◆ Exercise
What is the number of lines in the data that hold the string "independent"? Reply with that number only.
[Stored data]
Calculated properties

We ran r2SCANh on BaEr2ZnO5 (barium erbium zinc oxide) (space group Pnma) and found that its electronic permittivity is 3.99.
We ran HSE on ZnCr2O4 (zinc chromite) (space group Fd-3m) and found that its electronic permittivity is 4.35.
We ran revPBE+D3 on ceria (cerium(IV) oxide) and found that its electronic permittivity is 7.77. In experiments on it, the electronic permittivity is 5.31 (single crystal, transmissivity and reflectivity).
We ran r2SCAN+rVV10 with independent particles and HSE06's gap on γ-cuprous iodide (using the r2SCAN-rVV10 relaxed structure) and found that its electronic permittivity is 5.32. In experiments on CuI (F-43m), the electronic permittivity is 4.84.
When celestite (strontium sulphate) is calculated with GGA-PBEsol, the electronic permittivity is 2.87.
When aeschynite-type calcium metatantalate is calculated with PBE+D3, the electronic permittivity is 4.92.
We ran HSE on yttrium aluminum garnet (Y3Al5O12) and found that its electronic permittivity is 3.30. In experiments on Y3Al5O12 (Ia-3d), the electronic permittivity is 3.5 (garnet).
We ran r2SCAN+U with independent particles and r2SCAN+U's gap on yttrium iron garnet (Y3Fe5O12) (r2SCAN+U relaxed structure) and found that its electronic permittivity is 4.85. In experiments on it, the electronic permittivity is 4.84 (garnet).
When rock-salt AgCl (space group Fm-3m) is calculated with revPBE, the electronic permittivity is 4.65. In experiments on it, the electronic permittivity is 4 (square of refractive index).
When cubic BaZrO3 (space group Pm-3m) (on the r2SCAN structure) is calculated with r2SCAN with independent particles and HSE06's gap, the electronic permittivity is 4.14. When it is measured, the electronic permittivity is 4.
When Ba3MgNb2O9 (barium magnesium niobium oxide) (space group P-3m1) is calculated with HSE, the electronic permittivity is 4.24.
When beta-gallia is calculated with r2SCAN0, the electronic permittivity is 3.41. Measurements on it find an electronic permittivity of 3.53 (β).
[/Stored data]
◆ Solution to the problem
3